To answer the questin, we must first answer two sub-questins: 1) What type of events cause the most property damage(PROPDMG) 2) What type of events cause the most crop damage (CROPDMG)
It would be pretty easy to extract that information from the database if they were not using symbolic indicators of magnitude. They use the following symbols: -K: Thousands (1,000) -M: Millions (1,000,000) -B: Billions (1,000,000,000)
So here we go:
#Let's first create a function, whicn will transform the damage scale indicator into numerical values
transform<-function(x){
if(x=="K") y<-1000 else
if(x=="M") y<-1000000 else
if(x=="B") y <-1000000000 else y<-1
return(y)
}
#Let's transform the datatypes into the correct ones
data$PROPDMGEXP<-as.character(data$PROPDMGEXP)

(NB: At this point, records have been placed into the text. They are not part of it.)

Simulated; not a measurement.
{"series": "A free film of tetragonal (P4₂/nmc) HfO2 with (101) faces, 6 layers of cations thick, at its crystal's own lattice, bare, doped with 1 × (2 Y for Hf and 1 O vacancy) in the cell", "what_changes": "the cell, in which a larger one dilutes the dopants", "about": "These values are gathered from the members' own records, and the series may have further members that aren't given here. A pair of members is compared in the methods that have both. The methods disagree on it if two put it in opposite orders, each by more than any stated margin, and it's otherwise too close to tell if one is within that margin. Signs are counted likewise. A percentage is null where the mean size is within the margin. Agreement between methods doesn't show that they're right.", "quantities": [{"quantity": "the segregation energy from the middle to the top layer, in eV for each atom of the first-named dopant", "methods_and_checks": ["Single points, in VASP unless another code is named, on r²SCAN+rVV10 structures that the learned potential PET-MAD searched, at 0 K with static nuclei. One-shot HSE06 is HSE06's energy and levels on r²SCAN+rVV10's orbitals, without self-consistency. r²SCAN+rVV10's segregation energies, against 4 estimated from annealed surfaces (Y in ZrO2 and Al2O3, Ca in MgO and Mg in Al2O3): 143% off on average (our mark is 50%), and 3 are too large in size; 4 of 4 have the right sign. This missed our marks. Their trends across dopants, and the solution energies, are unchecked. A search with twice the effort, from another seed, found a lower form, by over 0.05 eV a cell, in 4 of 35 of the dopants' depths that keep their phase. The largest gain was 1.05 eV a cell, or 70% of their mean solution energy."], "members": [{"member": "1×1", "note": "Its record lists doubts.", "r²SCAN+rVV10": -0.721, "r²SCAN": -0.683, "PBEsol": -0.595, "LDA": -0.632, "one-shot HSE06": -0.666}, {"member": "1×2", "note": "Its record lists doubts.", "r²SCAN+rVV10": -0.891, "r²SCAN": -0.846, "PBEsol": -0.751, "LDA": -0.788, "one-shot HSE06": -0.8}], "agreement": {"margin": 0.03, "all methods": {"on_each_member's_sign": {"agree": 2, "disagree": 0}, "on_each_pair's_order": {"agree": 1, "disagree": 0}}, "r²SCAN against r²SCAN+rVV10": {"on_each_member's_sign": {"agree": 2, "disagree": 0}, "on_each_pair's_order": {"agree": 1, "disagree": 0}, "mean_difference": 0.0415, "mean_absolute_difference_as_percent_of_the_mean_size": 5.1, "mean_absolute_difference_in_changes_between_members_as_percent_of_their_mean_size": 4.1}, "PBEsol against r²SCAN+rVV10": {"on_each_member's_sign": {"agree": 2, "disagree": 0}, "on_each_pair's_order": {"agree": 1, "disagree": 0}, "mean_difference": 0.133, "mean_absolute_difference_as_percent_of_the_mean_size": 16.5, "mean_absolute_difference_in_changes_between_members_as_percent_of_their_mean_size": 8.2}, "LDA against r²SCAN+rVV10": {"on_each_member's_sign": {"agree": 2, "disagree": 0}, "on_each_pair's_order": {"agree": 1, "disagree": 0}, "mean_difference": 0.096, "mean_absolute_difference_as_percent_of_the_mean_size": 11.9, "mean_absolute_difference_in_changes_between_members_as_percent_of_their_mean_size": 8.2}, "one-shot HSE06 against r²SCAN+rVV10": {"on_each_member's_sign": {"agree": 2, "disagree": 0}, "on_each_pair's_order": {"agree": 1, "disagree": 0}, "mean_difference": 0.073, "mean_absolute_difference_as_percent_of_the_mean_size": 9.1, "mean_absolute_difference_in_changes_between_members_as_percent_of_their_mean_size": 21.2}}}, {"quantity": "the segregation energy from the middle to the second layer, in eV for each atom of the first-named dopant", "methods_and_checks": ["Single points, in VASP unless another code is named, on r²SCAN+rVV10 structures that the learned potential PET-MAD searched, at 0 K with static nuclei. One-shot HSE06 is HSE06's energy and levels on r²SCAN+rVV10's orbitals, without self-consistency. r²SCAN+rVV10's segregation energies, against 4 estimated from annealed surfaces (Y in ZrO2 and Al2O3, Ca in MgO and Mg in Al2O3): 143% off on average (our mark is 50%), and 3 are too large in size; 4 of 4 have the right sign. This missed our marks. Their trends across dopants, and the solution energies, are unchecked. A search with twice the effort, from another seed, found a lower form, by over 0.05 eV a cell, in 4 of 35 of the dopants' depths that keep their phase. The largest gain was 1.05 eV a cell, or 70% of their mean solution energy."], "members": [{"member": "1×1", "note": "Its record lists doubts.", "r²SCAN+rVV10": -0.492, "r²SCAN": -0.49, "PBEsol": -0.469, "LDA": -0.484, "one-shot HSE06": -0.501}, {"member": "1×2", "note": "Its record lists doubts.", "r²SCAN+rVV10": -0.583, "r²SCAN": -0.555, "PBEsol": -0.53, "LDA": -0.576, "one-shot HSE06": -0.53}], "agreement": {"margin": 0.03, "all methods": {"on_each_member's_sign": {"agree": 2, "disagree": 0}, "on_each_pair's_order": {"agree": 0, "disagree": 0, "too_close_to_tell": 1}}, "r²SCAN against r²SCAN+rVV10": {"on_each_member's_sign": {"agree": 2, "disagree": 0}, "on_each_pair's_order": {"agree": 1, "disagree": 0}, "mean_difference": 0.015, "mean_absolute_difference_as_percent_of_the_mean_size": 2.8, "mean_absolute_difference_in_changes_between_members_as_percent_of_their_mean_size": 28.6}, "PBEsol against r²SCAN+rVV10": {"on_each_member's_sign": {"agree": 2, "disagree": 0}, "on_each_pair's_order": {"agree": 1, "disagree": 0}, "mean_difference": 0.038, "mean_absolute_difference_as_percent_of_the_mean_size": 7.1, "mean_absolute_difference_in_changes_between_members_as_percent_of_their_mean_size": 33.0}, "LDA against r²SCAN+rVV10": {"on_each_member's_sign": {"agree": 2, "disagree": 0}, "on_each_pair's_order": {"agree": 1, "disagree": 0}, "mean_difference": 0.0075, "mean_absolute_difference_as_percent_of_the_mean_size": 1.4, "mean_absolute_difference_in_changes_between_members_as_percent_of_their_mean_size": 1.1}, "one-shot HSE06 against r²SCAN+rVV10": {"on_each_member's_sign": {"agree": 2, "disagree": 0}, "on_each_pair's_order": {"agree": 0, "disagree": 0, "too_close_to_tell": 1}, "mean_difference": 0.022, "mean_absolute_difference_as_percent_of_the_mean_size": 5.8, "mean_absolute_difference_in_changes_between_members_as_percent_of_their_mean_size": 68.1}}}, {"quantity": "the segregation energy from the second to the top layer, in eV for each atom of the first-named dopant", "methods_and_checks": ["Single points, in VASP unless another code is named, on r²SCAN+rVV10 structures that the learned potential PET-MAD searched, at 0 K with static nuclei. One-shot HSE06 is HSE06's energy and levels on r²SCAN+rVV10's orbitals, without self-consistency. r²SCAN+rVV10's segregation energies, against 4 estimated from annealed surfaces (Y in ZrO2 and Al2O3, Ca in MgO and Mg in Al2O3): 143% off on average (our mark is 50%), and 3 are too large in size; 4 of 4 have the right sign. This missed our marks. Their trends across dopants, and the solution energies, are unchecked. A search with twice the effort, from another seed, found a lower form, by over 0.05 eV a cell, in 4 of 35 of the dopants' depths that keep their phase. The largest gain was 1.05 eV a cell, or 70% of their mean solution energy."], "members": [{"member": "1×1", "note": "Its record lists doubts.", "r²SCAN+rVV10": -0.229, "r²SCAN": -0.193, "PBEsol": -0.126, "LDA": -0.148, "one-shot HSE06": -0.165}, {"member": "1×2", "note": "Its record lists doubts.", "r²SCAN+rVV10": -0.308, "r²SCAN": -0.291, "PBEsol": -0.222, "LDA": -0.211, "one-shot HSE06": -0.271}], "agreement": {"margin": 0.03, "all methods": {"on_each_member's_sign": {"agree": 2, "disagree": 0}, "on_each_pair's_order": {"agree": 1, "disagree": 0}}, "r²SCAN against r²SCAN+rVV10": {"on_each_member's_sign": {"agree": 2, "disagree": 0}, "on_each_pair's_order": {"agree": 1, "disagree": 0}, "mean_difference": 0.0265, "mean_absolute_difference_as_percent_of_the_mean_size": 9.9, "mean_absolute_difference_in_changes_between_members_as_percent_of_their_mean_size": 24.1}, "PBEsol against r²SCAN+rVV10": {"on_each_member's_sign": {"agree": 2, "disagree": 0}, "on_each_pair's_order": {"agree": 1, 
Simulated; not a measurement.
{"property": "core-level binding energies and their shifts (XPS)", "surface": "α-cristobalite SiO₂(101) with 4.9 single silanols per nm²", "species": "What this step leaves on the surface.", "step": "Next cycle's ligand exchange, on α-cristobalite SiO₂(101) with 4.9 single silanols per nm²: first HfCl₄ binds at O–H and loses Cl as HCl; then H₂O replaces the grafted group's Cl with OH, releasing HCl (three times); and in this step LaCp₃ binds at the grafted group's O–H and loses Cp as CpH", "equation": "Hf–O–H* + LaCp₃ → Hf–O–La(C₅H₅)₂* + CpH", "notation": "A star marks what is bound to the surface. The atoms before a grafted atom count the surface's hydrogens that its ligands have taken, and it may be bonded to more. Cp is cyclopentadienyl.", "molecules": ["HfCl₄, hafnium tetrachloride", "H₂O, water", "LaCp₃, tris(cyclopentadienyl)lanthanum", "CpH, cyclopentadiene"], "structure_from": "r²SCAN+rVV10 in our DFT code relaxed it, after a search with a learned potential. In that functional the step's energy is -0.67 eV, where a negative one is downhill. That doesn't show that the step occurs, and the product may have lower forms.", "series": ["Core levels after a step on α-cristobalite SiO₂(101) with 4.9 single silanols per nm², at a grafted M–OH: LaCp₃ binds at O–H and loses Cp as CpH, changing the hydroxide or amide that is grafted beneath"], "slab": "The slab was cut from the bulk crystal, with two sheets of tetrahedra. Its lowest layers are held at the bulk's places, and their cut bonds are capped with H. Its top was annealed with the learned potential PET-MAD-S 1.6, and r²SCAN+rVV10 then chose among several forms. Here its cell has 67 O, 32 Si, 27 H, Hf, La and 10 C in all, on 1.63 nm², which makes 0.61 of the added species per nm².", "definition": "A binding energy is the energy that takes one electron out of that atom's core shell, with the other electrons relaxed and the nuclei held, as in the main line of an X-ray photoelectron spectrum (XPS). It counts from the clean face's vacuum level, with the substrate's own lines held where they are on the clean face, as spectra are aligned in practice. A measured spectrum counts from the sample's Fermi level, and so lies several eV lower, so it's the distances between the lines here, the substrate's included, that compare with one. A shift is this line less the other, so that a positive one is a higher binding energy. Its initial-state part is the change in the depth of the shell's Kohn–Sham level without a hole, and its final-state part is the rest, which is negative where the hole is better screened. Satellites, multiplets and vibrations are left out.", "method": "Plane-wave PAW DFT in VASP 6.6.1, in r²SCAN, HSE06 and PBEsol, all on that one structure, with a cutoff of 450 eV, real-space projectors, Gaussian smearing of 0.05 eV, the Γ point, and the Coulomb kernel cut off across the vacuum. The PAW files are O, Si_GW, H, Hf_sv_GW, La and C. Each energy is the difference of two self-consistent total energies, with and without the hole (ΔSCF). The hole is spherical and has no spin, and the rest of the core is frozen. The runs have no spin. The electron leaves the slab. Our own classical correction turns the thin slab, with a hole in every cell, into a thick solid with one hole. It treats the hole as a charge in a layered dielectric (after Komsa and Pasquarello, Phys. Rev. Lett. 110, 095505, 2013), whose permittivity is the slab's own answer to a field in r²SCAN. With a hole the bands' fillings are held, with few or no empty bands, so VASP's warnings of too few bands and of their order are expected. The energy is minimised until a step gains under 3 meV, or for at most 16 steps (twice, if those still gain over 30), in PBEsol from the ground state's orbitals, and then in each other functional from the last one's. That aims at the state which grows out of the ground state, though where the hole pulls an empty level down, electrons can drift into it. Charges are Bader's, from critic2, and count the hole's own. They're only a 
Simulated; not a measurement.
{"series": "A free film of monoclinic (P2₁/c) ZrO2 with (100) faces, 6 layers of cations thick, at its crystal's own lattice, with n × (HCl taken up) on each face of the cell", "what_changes": "the number n", "about": "These values are gathered from the members' own records, and the series may have further members that aren't given here. A pair of members is compared in the methods that have both. The methods disagree on it if two put it in opposite orders, each by more than any stated margin, and it's otherwise too close to tell if one is within that margin. Signs are counted likewise. A percentage is null where the mean size is within the margin. Agreement between methods doesn't show that they're right.", "quantities": [{"quantity": "the mean surface energy of its two faces, against free HCl at 0 K, in J/m²", "methods_and_checks": ["Single points, in VASP unless another code is named, on r²SCAN+rVV10 structures that the learned potential PET-MAD searched, at 0 K with static nuclei. One-shot HSE06 is HSE06's energy and levels on r²SCAN+rVV10's orbitals, without self-consistency. It hasn't been checked against measurements. A search with twice the effort, from another seed, found a lower form, by over 0.02 J/m², in 4 of 34 films with an ending or moved ions that keep their phase. The largest gain was 0.09 J/m², or 8% of their mean surface energy."], "members": [{"member": "n = 1", "r²SCAN+rVV10": 0.752, "r²SCAN": 0.637, "PBEsol": 0.563, "LDA": 0.572, "one-shot HSE06": 0.602, "HSE06": 0.599}, {"member": "n = 2", "r²SCAN+rVV10": -0.238, "r²SCAN": -0.204, "PBEsol": -0.213, "LDA": -0.457, "one-shot HSE06": -0.105, "HSE06": -0.109}], "agreement": {"margin": 0.02, "all methods": {"on_each_member's_sign": {"agree": 2, "disagree": 0}, "on_each_pair's_order": {"agree": 1, "disagree": 0}}, "r²SCAN against r²SCAN+rVV10": {"on_each_member's_sign": {"agree": 2, "disagree": 0}, "on_each_pair's_order": {"agree": 1, "disagree": 0}, "mean_difference": -0.0405, "mean_absolute_difference_as_percent_of_the_mean_size": 15.1, "mean_absolute_difference_in_changes_between_members_as_percent_of_their_mean_size": 15.1}, "PBEsol against r²SCAN+rVV10": {"on_each_member's_sign": {"agree": 2, "disagree": 0}, "on_each_pair's_order": {"agree": 1, "disagree": 0}, "mean_difference": -0.082, "mean_absolute_difference_as_percent_of_the_mean_size": 21.6, "mean_absolute_difference_in_changes_between_members_as_percent_of_their_mean_size": 21.6}, "LDA against r²SCAN+rVV10": {"on_each_member's_sign": {"agree": 2, "disagree": 0}, "on_each_pair's_order": {"agree": 1, "disagree": 0}, "mean_difference": -0.2, "mean_absolute_difference_as_percent_of_the_mean_size": 40.3, "mean_absolute_difference_in_changes_between_members_as_percent_of_their_mean_size": 3.9}, "one-shot HSE06 against r²SCAN+rVV10": {"on_each_member's_sign": {"agree": 2, "disagree": 0}, "on_each_pair's_order": {"agree": 1, "disagree": 0}, "mean_difference": -0.0085, "mean_absolute_difference_as_percent_of_the_mean_size": 28.6, "mean_absolute_difference_in_changes_between_members_as_percent_of_their_mean_size": 28.6}, "HSE06 against r²SCAN+rVV10": {"on_each_member's_sign": {"agree": 2, "disagree": 0}, "on_each_pair's_order": {"agree": 1, "disagree": 0}, "mean_difference": -0.012, "mean_absolute_difference_as_percent_of_the_mean_size": 28.5, "mean_absolute_difference_in_changes_between_members_as_percent_of_their_mean_size": 28.5}}}, {"quantity": "the film's energy over the compound's usual crystal, against free HCl at 0 K, in meV per cation", "methods_and_checks": ["Single points, in VASP unless another code is named, on r²SCAN+rVV10 structures that the learned potential PET-MAD searched, at 0 K with static nuclei. One-shot HSE06 is HSE06's energy and levels on r²SCAN+rVV10's orbitals, without self-consistency. It hasn't been checked against measurements. A search with twice the effort, from another seed, found a lower form, by over 0.02 J/m², in 4 of 34 films with an ending or moved ions that keep their phase. The largest gain was 0.09 J/m², or 8% of their mean surface energy."], "members": [{"member": "n = 1", "r²SCAN+rVV10": 216.7, "r²SCAN": 183.6, "PBEsol": 162.1, "LDA": 164.7, "one-shot HSE06": 173.4, "HSE06": 172.5}, {"member": "n = 2", "r²SCAN+rVV10": -68.4, "r²SCAN": -58.8, "PBEsol": -61.4, "LDA": -131.5, "one-shot HSE06": -30.3, "HSE06": -31.4}], "agreement": {"margin": 3.0, "all methods": {"on_each_member's_sign": {"agree": 2, "disagree": 0}, "on_each_pair's_order": {"agree": 1, "disagree": 0}}, "r²SCAN against r²SCAN+rVV10": {"on_each_member's_sign": {"agree": 2, "disagree": 0}, "on_each_pair's_order": {"agree": 1, "disagree": 0}, "mean_difference": -11.7, "mean_absolute_difference_as_percent_of_the_mean_size": 15.0, "mean_absolute_difference_in_changes_between_members_as_percent_of_their_mean_size": 15.0}, "PBEsol against r²SCAN+rVV10": {"on_each_member's_sign": {"agree": 2, "disagree": 0}, "on_each_pair's_order": {"agree": 1, "disagree": 0}, "mean_difference": -23.8, "mean_absolute_difference_as_percent_of_the_mean_size": 21.6, "mean_absolute_difference_in_changes_between_members_as_percent_of_their_mean_size": 21.6}, "LDA against r²SCAN+rVV10": {"on_each_member's_sign": {"agree": 2, "disagree": 0}, "on_each_pair's_order": {"agree": 1, "disagree": 0}, "mean_difference": -57.5, "mean_absolute_difference_as_percent_of_the_mean_size": 40.4, "mean_absolute_difference_in_changes_between_members_as_percent_of_their_mean_size": 3.9}, "one-shot HSE06 against r²SCAN+rVV10": {"on_each_member's_sign": {"agree": 2, "disagree": 0}, "on_each_pair's_order": {"agree": 1, "disagree": 0}, "mean_difference": -2.6, "mean_absolute_difference_as_percent_of_the_mean_size": 28.6, "mean_absolute_difference_in_changes_between_members_as_percent_of_their_mean_size": 28.6}, "HSE06 against r²SCAN+rVV10": {"on_each_member's_sign": {"agree": 2, "disagree": 0}, "on_each_pair's_order": {"agree": 1, "disagree": 0}, "mean_difference": -3.6, "mean_absolute_difference_as_percent_of_the_mean_size": 28.5, "mean_absolute_difference_in_changes_between_members_as_percent_of_their_mean_size": 28.5}}}, {"quantity": "the film's gap, in eV", "methods_and_checks": ["Single points, in VASP unless another code is named, on r²SCAN+rVV10 structures that the learned potential PET-MAD searched, at 0 K with static nuclei. One-shot HSE06 is HSE06's energy and levels on r²SCAN+rVV10's orbitals, without self-consistency. The crystals' ionisation energies in HSE06, one-shot or self-consistent, against 9 from photoemission on oxides and GaN: 7% off on average (our mark is 10%), and 3 are too large in size; the changes between them are 71% off (mark 50%), and 24 of 27 go the right way. This missed our marks. A search with twice the effort, from another seed, found a lower form, by over 0.02 J/m², in 4 of 34 films with an ending or moved ions that keep their phase. The largest gain was 0.09 J/m², or 8% of their mean surface energy. With hydrogen on the faces, the levels depend on which of several nearly tied arrangements is lowest. In 33 of our first 94 watered films with several forms, those within 0.1 eV of each other differed by over 0.5 eV in the vacuum's step, and by up to 1.9 eV, or 30% of an ionisation energy. One-shot gaps are wider than self-consistent ones by 10% in TiO2, 33% in CeO2, and within 5% of them in our other compounds that had both."], "members": [{"member": "n = 1", "r²SCAN+rVV10": 3.86, "one-shot HSE06": 5.01, "HSE06": 4.86}, {"member": "n = 2", "r²SCAN+rVV10": 3.64, "one-shot HSE06": 4.72, "HSE06": 4.56}], "agreement": {"margin": 0.05, "all methods": {"on_each_member's_sign": {"agree": 2, "disagree": 0}, "on_each_pair's_order": {"agree": 1, "disagree": 0}}, "one-shot HSE06 against r²SCAN+rVV10": {"on_each_member's_sign": {"agree": 2, "disagree": 0}, "on_each_pair's_order": {"agree": 1, "disagree": 0}, "mean_difference": 1.11, "mean_absolute_difference_as_percent_of_the_mean_size": 29.7, "mean_absolute_difference_in_changes_between_members_as_percent_of_their_mean_size": 31.8}, "HSE06 against r²SCAN+rVV10": {"on_each_member's_sign": {"agree": 2, "disagree": 0}, "on_each_pair's_order": {"agree": 1, "disagree": 0}, "mean_difference": 0.96, "mean_absolute_difference_as_percent_of_the_mean_size": 25.6, "mean_absolute_difference_in_changes_between_members_as_percent_of_their_mean_size": 36.4}}}, {"quantity": "the crystal's ionisation energy through the film's faces, as their mean, in eV", "methods_and_checks": ["Single points, in VASP unless another code is named, on r²SCAN+rVV10 structures that the learned potential PET-MAD searched, at 0 K with static nuclei. One-shot HSE06 is HSE06's energy and levels on r²SCAN+rVV10's orbitals, without self-consistency. The crystals' ionisation energies in HSE06, one-shot or self-consistent, against 9 from photoemission on oxides and GaN: 7% off on average (our mark is 10%), and 3 are too large in size; the changes between them are 71% off (mark 50%), and 24 of 27 go the right way. This missed our marks. A search with twice the effort, from another seed, found a lower form, by over 0.02 J/m², in 4 of 34 films with an ending or moved ions that keep their phase. The largest gain was 0.09 J/m², or 8% of their mean surface energy. With hydrogen on the faces, the levels depend on which of several nearly tied arrangements is lowest. In 33 of our first 94 watered films with several forms, those within 0.1 eV of each other differed by over 0.5 eV in the vacuum's step, and by up to 1.9 eV, or 30% of an ionisation energy. One-shot gaps are wider than self-consistent ones by 10% in TiO2, 33% in CeO2, and within 5% of them in our other compounds that had both."], "members": [{"member": "n = 1", "r²SCAN+rVV10": 8.69, "one-shot HSE06": 9.42, "HSE06": 9.47}, {"member": "n = 2", "r²SCAN+rVV10": 8.64, "one-shot HSE06": 9.38, "HSE06": 9.41}], "agreement": {"margin": 0.05, "all methods": {"on_each_member's_sign": {"agree": 2, "disagree": 0}, "on_each_pair's_order": {"agree": 0, "disagree": 0, "too_close_to_tell": 1}}, "one-shot HSE06 against r²SCAN+rVV10": {"on_each_member's_sign": {"agree": 2, "disagree": 0}, "on_each_pair's_order": {"agree": 0, "disagree": 0, "too_close_to_tell": 1}, "mean_difference": 0.735, "mean_absolute_difference_as_percent_of_the_mean_size": 8.5, "mean_absolute_difference_in_changes_between_members_as_percent_of_their_mean_size": null}, "HSE06 against r²SCAN+rVV10": {"on_each_member's_sign": {"agree": 2, "disagree": 0}, "on_each_pair's_order": {"agree": 0, "disagree": 0, "too_close_to_tell": 1}, "mean_difference": 0.775, "mean_absolute_difference_as_percent_of_the_mean_size": 8.9, "mean_absolute_difference_in_changes_between_members_as_percent_of_their_mean_size": null}}}, {"quantity": "the energy of the change from the bare film, against free HCl at 0 K, in eV for each (HCl taken up)", "methods_and_checks": ["Single points, in VASP unless another code is named, on r²SCAN+rVV10 structures that the learned potential PET-MAD searched, at 0 K with static nuclei. One-shot HSE06 is HSE06's energy and levels on r²SCAN+rVV10's orbitals, without self-consistency. It hasn't been checked against measurements. A search with twice the effort, from another seed, found a lower form, by over 0.02 J/m², in 4 of 34 films with an ending or moved ions that keep their phase. The largest gain was 0.09 J/m², or 8% of their mean surface energy."], "members": [{"member": "n = 1", "r²SCAN+rVV10": -2.072, "r²SCAN": -1.891, "PBEsol": -1.788, "LDA": -2.154, "one-shot HSE06": -1.771, "HSE06": -1.773}, {"member": "n = 2", "r²SCAN+rVV10": -1.891, "r²SCAN": -1.672, "PBEsol": -1.564, "LDA": -1.966, "one-shot HSE06": -1.496, "HSE06": -1.498}], "agreement": {"margin": 0.03, "all methods": {"on_each_member's_sign": {"agree": 2, "disagree": 0}, "on_each_pair's_order": {"agree": 1, "disagree": 0}}, "r²SCAN against r²SCAN+rVV10": {"on_each_member's_sign": {"agree": 2, "disagree": 0}, "on_each_pair's_order": {"agree": 1, "disagree": 0}, "mean_difference": 0.2, "mean_absolute_difference_as_percent_of_the_mean_size": 10.1, "mean_absolute_difference_in_changes_between_members_as_percent_of_their_mean_size": 21.0}, "PBEsol against r²SCAN+rVV10": {"on_each_member's_sign": {"agree": 2, "disagree": 0}, "on_each_pair's_order": {"agree": 1, "disagree": 0}, "mean_difference": 0.305, "mean_absolute_difference_as_percent_of_the_mean_size": 15.4, "mean_absolute_difference_in_changes_between_members_as_percent_of_their_mean_size": 23.8}, "LDA against r²SCAN+rVV10": {"on_each_member's_sign": {"agree": 2, "disagree": 0}, "on_each_pair's_order": {"agree": 1, "disagree": 0}, "mean_difference": -0.0785, "mean_absolute_difference_as_percent_of_the_mean_size": 4.0, "mean_absolute_difference_in_changes_between_members_as_percent_of_their_mean_size": 3.9}, "one-shot HSE06 against r²SCAN+rVV10": {"on_each_member's_sign": {"agree": 2, "disagree": 0}, "on_each_pair's_order": {"agree": 1, "disagree": 0}, "mean_difference": 0.348, "mean_absolute_difference_as_percent_of_the_mean_size": 17.6, "mean_absolute_difference_in_changes_between_members_as_percent_of_their_mean_size": 51.9}, "HSE06 against r²SCAN+rVV10": {"on_each_member's_sign": {"agree": 2, "disagree": 0}, "on_each_pair's_order": {"agree": 1, "disagree": 0}, "mean_difference": 0.346, "mean_absolute_difference_as_percent_of_the_mean_size": 17.5, "mean_absolute_difference_in_changes_between_members_as_percent_of_their_mean_size": 51.9}}}, {"quantity": "the mean surface stress, in N/m", "methods_and_checks": ["Single points, in VASP unless another code is named, on r²SCAN+rVV10 structures that the learned potential PET-MAD searched, at 0 K with static nuclei. One-shot HSE06 is HSE06's energy and levels on r²SCAN+rVV10's orbitals, without self-consistency. It hasn't been checked against measurements. A search with twice the effort, from another seed, found a lower form, by over 0.02 J/m², in 4 of 34 films with an ending or moved ions that keep their phase. The largest gain was 0.09 J/m², or 8% of their mean surface energy."], "members": [{"member": "n = 1", "r²SCAN+rVV10": -0.57}, {"member": "n = 2", "r²SCAN+rVV10": -0.86}]}]}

data$CROPDMGEXP<-as.character(data$CROPDMGEXP)
data$PROPDMG<-as.numeric(data$PROPDMG)
data$CROPDMG<-as.numeric(data$CROPDMG)
#And let's then create two extra columns where we have now numeric values as needed
data$PROPDMG_NUMEXP<-lapply(data$PROPDMGEXP, transform)
data$CROPDMG_NUMEXP<-lapply(data$CROPDMGEXP, transform)
data$PROPDMG_NUMEXP<-as.numeric(data$PROPDMG_NUMEXP)
data$CROPDMG_NUMEXP<-as.numeric(data$CROPDMG_NUMEXP)
#Let's then calculate the total damage by summing the property damage and crop damage:
data$DMG_DOL<-(data$PROPDMG*data$PROPDMG_NUMEXP)+(data$CROPDMG*data$CROPDMG_NUMEXP)
#And now we group and sort the values to see what causes the most economic damage
dmgData<-aggregate(data$DMG_DOL, by=list(EVTYPE=data$EVTYPE), sum)
economicDamageGraphData<-head(arrange(dmgData, desc(x)))
economicDamageGraphData
## EVTYPE x
## 1 FLOOD 150319678257
## 2 HURRICANE/TYPHOON 71913712800
## 3 TORNADO 57340614060
## 4 STORM SURGE 43323541000
## 5 HAIL 18752904943
## 6 FLASH FLOOD 17562129167
A bar chart summarizes our findings
ggplot(economicDamageGraphData, aes(EVTYPE, x)) + ggtitle("Total economic consequences: 1950-2011") + geom_bar(stat="identity") +
xlab("event type") + ylab("total economic damage ($)")